B) If I haven't met you in person, then it's a crap shoot on whether or not I'm going to think that poorly lit bathroom pic is hot. Do you really want to take that chance? If you do, then don't be surprised if about 2 minutes after you send that lovely digital artwork I then cancel our first meeting due to a sudden case of Scarlet Fever... that I picked up on the Oregon Trail.
B.2) While we're on the subject of bathroom selfies....stop them. Immediately. The fact that they're a whole sub-genre of selfie infuriates me. Even if you have a huge bathroom with Italian Marble and Jacuzzi tub, that is the worst place to take a picture. That is where people pee. And as females, we notice the mirror that's bespeckled with toothpaste or the toilet paper holder sans tp. It's actually the FIRST thing we notice. "Dude? What dude? There was a dude in that pic?
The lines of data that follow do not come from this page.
VMo [Fd-3m], (110) surface, 17.2 Å film | DFT (LDA) | work function φ 4.9 eV
Ni2Sn3 [P6_3/mmc, No. 194], neutral vacant Sn site (10-fold site), 30-atom cell, Sn-rich | r2SCAN+SOC | energy of formation 1.4 eV
(100)-oriented Sr4BiTe2Br surface [I4/mmm, No. 139], 16.4 Å film | hybrid DFT (HSE06) | valence band maximum below the vacuum level 3.9 eV
(11-20)-oriented Co3Pd2Ni3 surface [R3m, No. 160], 5.1 Å film | DFT (r2SCAN) | average nearest-neighbor distance 2.401 Å | film thickness (nucleus to nucleus) 4.234 Å | shortest interatomic distance 2.293 Å
(001)-oriented Mg2Au3Ag4 surface [C2/m, No. 12], 8.1 Å film | HLE17 | near-Fermi-level density of states (DOS, window half-width ≈ 0.2 eV) 0.325 states/eV per atom
MgZn2Se2Te [P3m1, No. 156], Bi substitutional on Se (site 4 of 4), 1 in 12 | DFT-PBEsol | calculated energy separation between the highest filled and lowest empty states 0.000 eV
TiTaSi [P31m, No. 157], As substitutional on Si (6-fold site), 1 in 9 | DFT (r2SCAN) (remark: doubtful: the average over energy may be far from the value at the Fermi level itself, and can even change the other way) | near-Fermi-level density of states (DOS, window half-width ≈ 0.4 eV) 0.793 states/eV per atom
Co2Pt5Ni5 [C2/m], neutral N interstitial, 36-atom cell | DFT-PBEsol (remark: doubtful) | net μ_spin per cell 22.99 Bohr magnetons
(100)-oriented TaNb8 surface [I4/mmm, No. 139], 19.6 Å film | DFT-PBEsol | near-Fermi-level density of states (DOS, window half-width ≈ 0.2 eV) 1.258 states/eV per atom
TiNi4Al5 [P4/mmm, No. 123] | MEAM (force field) (remark: doubtful: it relaxed to a cell whose proportions differ from the given one's by over 8%) | V/N 13 Å3/atom
CdHgS2 [I-42d, No. 122] | DFT-PBEsol | V/N 25 Å3/atom
BaMg9Al3 [P-1], neutral Al vacancy (next to 10 Mg), 26-atom cell | DFT (r2SCAN) | near-Fermi-level density of states (DOS, window half-width ≈ 0.4 eV) 0.382 states/eV per atom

First-principles data

Crystal; Symmetry; System; Functional; Atomic volume [Å³ per atom]; lab value
ZrMoSb; I4/mmm; -; r2SCAN; 21.2; -
RbAgBi2O4; P-3m1; -; r2SCAN; 18.5; -
Cs2WTe4; P21/m; -; r²SCAN+rVV10; 43.0; -
SnIrSe; P21/c; -; r2SCAN; 20.4; -
Rb2NaErF6; Fm-3m; -; r2SCAN; 16.9; -
ZnGa2TiN4; P-42m; -; r2SCAN; 11.6; -
NaCaSb; Pnma; -; r2SCAN; 31.5; -
Li8TeO6; R-3; -; r2SCAN; 9.3; -
CaO; P63/mmc; -; r²SCAN+rVV10; 13.7; CaO (Fm-3m): volume 13.97 Å³/atom (293 K, diffraction)
Cs3LiAg2Te3; P3m1; -; r2SCAN; 37.9; -
La2PdPtP2; P-6m2; -; r2SCAN; 21.2; -
CsLiBe2Cl6; P1; -; r²SCAN+rVV10; 23.2; -
CaAuAs; F-43m; -; r²SCAN+rVV10; 23.0; -
YSb2O4I; P4/mmm; -; r2SCAN; 17.4; -
ThSi2-type yttrium disilicide; I41/amd; -; PBEsol; 18.7; YSi2 (P6/mmm): volume 17.71 Å³/atom (diffraction)
TiPd2; I4/mmm; -; r2SCAN; 15.2; -
hexagonal GST; P-3m1; -; r²SCAN+D4; 30.0; -
Nb2CN; I41/amd; -; r2SCAN; 11.0; -
D022 TaAl3; I4/mmm; -; r2SCAN; 15.6; volume 15.75 Å³/atom (293 K, diffraction)
rhombohedral indium oxide; -; -; r2SCAN; 12.8; volume 12.61 Å³/atom (diffraction)
Sc4Zr4Pt7Cu; P4/mmm; spin-paired calculation; r2SCAN; 18.0; -
BaMgSn2; Cmcm; -; r2SCAN; 31.7; -
calcium cyanamide; R-3m; -; r2SCAN; 14.6; volume 14.54 Å³/atom (diffraction)
sodium oxide; Fm-3m; -; HSE06+D3; 13.0; volume 14.25 Å³/atom (diffraction)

All I noticed was the moldy shower curtain in the background." And naturally we judge you about it. Harshly. Therefore, dear male counterparts, if you insist on continuing the legacy of the bathroom selfie, for the love of God clean the bathroom and put a roll of Charmin on the holder.
C) It's not as impressive as you may think. Even if you're muscular. (You guys actually get points deducted for shirtless pics. They're creepy.) Sure your physical appearance comes into play, but we're much more impressed by things like your vocabulary, your interest in your job, your ability to navigate Richmond without a GPS, etc.
Now notice I've used the word 'unsolicited.' If chicks want to go around asking for topless bathroom selfies, have at it, it's a free country. I'm speaking for the 98% of Richmond females who treat the unsolicited selfie like a spam email. First there's anger. Then immediate deletion. Guys, I suggest if you don't want to be Spammed, behave as you would in a world pre-selfie. Think back to ye olde ancient times of 2000. How did you try to impress a girl then? Yeah, do that instead. Anything but a selfie.